## WHAT TO WORK ON
Give again the lines of the data from its first line through the line with "with Bader's analysis". Change nothing.

## DATA SEGMENT
══════
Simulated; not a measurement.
{"formula": "Sc5Pt9Si7", "space_group": "P-6", "property": "Bader charges", "method": {"name": "r²SCAN, with Bader's analysis of the density", "program": "our DFT code", "known_error": "In our tests on over 100 crystals, our DFT code's and VASP's mean charges of an element differed by 0.01 e in the median, and by about 0.3 e at most, in perchlorates, where our DFT code's match a calculation with all the electrons."}, "notes": ["Sites are numbered by element in the order of the structure's list, and are given only where an element's atoms differ by 0.05 e or more.", "A Bader charge is not an oxidation state: in a salt it's usually smaller, and in an alloy it also counts how the atoms share the space.", "Our own script averages the atoms' charges, and gives any maximum of the density on a bond between two like atoms of a non-metal or metalloid to those atoms.", "Electrons between the atoms, as in an electride, count as an atom's unless the density has a maximum there.", "The values leave out spin–orbit coupling."], "structure": {"cell": {"a": 9.96, "c": 3.898}, "sites": [["Sc", "1a", 0, 0, 0], ["Sc", "1d", "1/3", "2/3", 0.5], ["Sc", "3j", 0.4366, 0.2082, 0], ["Pt", "3j", 0.1168, 0.7309, 0], ["Pt", "3k", 0.0171, 0.2497, 0.5], ["Pt", "3k", 0.505, 0.4564, 0.5], ["Si", "1f", "2/3", "1/3", 0.5], ["Si", "3j", 0.0932, 0.4772, 0], ["Si", "3k", 0.2387, 0.221, 0.5]], "relaxed_in": "r²SCAN", "starting_structure": "a calculated one from the Materials Project"}, "values": {"mean_charges_e": {"Sc": 1.65, "Pt": -1.52, "Si": 0.77}, "charges_of_unlike_sites_e": {"Sc1": 1.72, "Sc2": 1.65, "Sc3": 1.63, "Pt1": -1.51, "Pt2": -1.57, "Pt3": -1.48, "Si1": -0.26, "Si2": 0.82, "Si3": 1.07}, "mean_basin_volumes_Å3": {"Sc": 10.6, "Pt": 22.1, "Si": 11.9}}, "ground_state": {"method": "r²SCAN", "program": "our DFT code", "energy_above_hull_meV_per_atom": 0, "magnetic_order": "none"}, "run_times": {"this_property": ["Our DFT code, r²SCAN single point with Bader charges (21 atoms, 325 k-points): 31 s on 16 vCPUs (AMD EPYC)."]}}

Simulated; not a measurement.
{"formula": "Y3ScRu4", "space_group": "P4/mmm", "property": "electric field gradients and quadrupole couplings", "method": {"name": "r²SCAN", "program": "dft", "known_error": "In our tests on 74 crystals, 83 quadrupole couplings of various elements lay typically 10% from the measured ones, and within 25% four times in five, though small ones can be far off."}, "notes": ["The gradients are for atoms at rest. Vzz is the tensor's principal value of largest size. A coupling is the size of eQVzz/h, for the isotope's tabulated quadrupole moment Q (Stone, IAEA, INDC(NDS)-0833, 2021). A site's number counts its element's sites in the structure's order."], "caution": "Some of these results are doubtful; see the notes after them.", "values": {"sites": {"Y1": {"Vzz_1e21_V_per_m2": -1.35, "asymmetry": 0.0}, "Y2": {"Vzz_1e21_V_per_m2": -1.51, "asymmetry": 0.0}, "Sc": {"Vzz_1e21_V_per_m2": 1.21, "asymmetry": 0.0, "Vzz_axis": "along c", "isotope": "45Sc", "quadrupole_coupling_size_MHz": 6.45, "highest_NQR_line_MHz": 1.38}, "Ru1": {"Vzz_1e21_V_per_m2": 1.39, "asymmetry": 0.0, "isotope": "101Ru", "quadrupole_coupling_size_MHz": 15.5, "highest_NQR_line_MHz": 4.65}, "Ru2": {"Vzz_1e21_V_per_m2": -0.85, "asymmetry": 0.0, "isotope": "101Ru", "quadrupole_coupling_size_MHz": 9.43, "highest_NQR_line_MHz": 2.83}}}, "structure": {"cell": {"a": 3.34, "c": 13.397}, "sites": [["Y", "1a", 0, 0, 0], ["Y", "2g", 0, 0, 0.256], ["Sc", "1b", 0, 0, 0.5], ["Ru", "2h", 0.5, 0.5, 0.1281], ["Ru", "2h", 0.5, 0.5, 0.3854]], "relaxed_in": "r²SCAN", "starting_structure": "a calculated one from the Alexandria database"}, "ground_state": {"method": "r²SCAN", "program": "dft", "energy_above_hull_meV_per_atom": 48, "magnetic_order": "none"}, "notes_on_the_results": {"notes": ["At Y1, Y2, Ru1 and Ru2, a coarser mesh of k-points may change the gradient by up to a quarter, or by 0.04 × 10²¹ V/m² where it is small."]}, "run_times": {"this_property": ["r²SCAN single point with electric field gradients (8 atoms, 2,592 k-points): 13 s on 16 vCPUs (AMD EPYC).", "r²SCAN single point with electric field gradients (8 atoms, 1,200 k-points): 29 s on 4 vCPUs (AMD EPYC).", "Together these used 5.4 vCPU-minutes."]}}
══════
## YOUR RESPONSE
Simulated; not a measurement.
{"formula": "Sc5Pt9Si7", "space_group": "P-6", "property": "Bader charges", "method": {"name": "r²SCAN, with Bader's analysis of the density", "program": "our DFT code", "known_error": "In our tests on over 100 crystals, our DFT code's and VASP's mean charges of an element differed by 0.01 e in the median, and by about 0.3 e at most, in perchlorates, where our DFT code's match a calculation with all the electrons."}, "notes": ["Sites are numbered by element in the order of the structure's list, and are given only where an element's atoms differ by 0.05 e or more.", "A Bader charge is not an oxidation state: in a salt it's usually smaller, and in an alloy it also counts how the atoms share the space.", "Our own script averages the atoms' charges, and gives any maximum of the density on a bond between two like atoms of a non-metal or metalloid to those atoms.", "Electrons between the atoms, as in an electride, count as an atom's unless the density has a maximum there.", "The values leave out spin–orbit coupling."], "structure": {"cell": {"a": 9.96, "c": 3.898}, "sites": [["Sc", "1a", 0, 0, 0], ["Sc", "1d", "1/3", "2/3", 0.5], ["Sc", "3j", 0.4366, 0.2082, 0], ["Pt", "3j", 0.1168, 0.7309, 0], ["Pt", "3k", 0.0171, 0.2497, 0.5], ["Pt", "3k", 0.505, 0.4564, 0.5], ["Si", "1f", "2/3", "1/3", 0.5], ["Si", "3j", 0.0932, 0.4772, 0], ["Si", "3k", 0.2387, 0.221, 0.5]], "relaxed_in": "r²SCAN", "starting_structure": "a calculated one from the Materials Project"}, "values": {"mean_charges_e": {"Sc": 1.65, "Pt": -1.52, "Si": 0.77}, "charges_of_unlike_sites_e": {"Sc1": 1.72, "Sc2": 1.65, "Sc3": 1.63, "Pt1": -1.51, "Pt2": -1.57, "Pt3": -1.48, "Si1": -0.26, "Si2": 0.82, "Si3": 1.07}, "mean_basin_volumes_Å3": {"Sc": 10.6, "Pt": 22.1, "Si": 11.9}}, "ground_state": {"method": "r²SCAN", "program": "our DFT code", "energy_above_hull_meV_per_atom": 0, "magnetic_order": "none"}, "run_times": {"this_property": ["Our DFT code, r²SCAN single point with Bader charges (21 atoms, 325 k-points): 31 s on 16 vCPUs (AMD EPYC)."]}}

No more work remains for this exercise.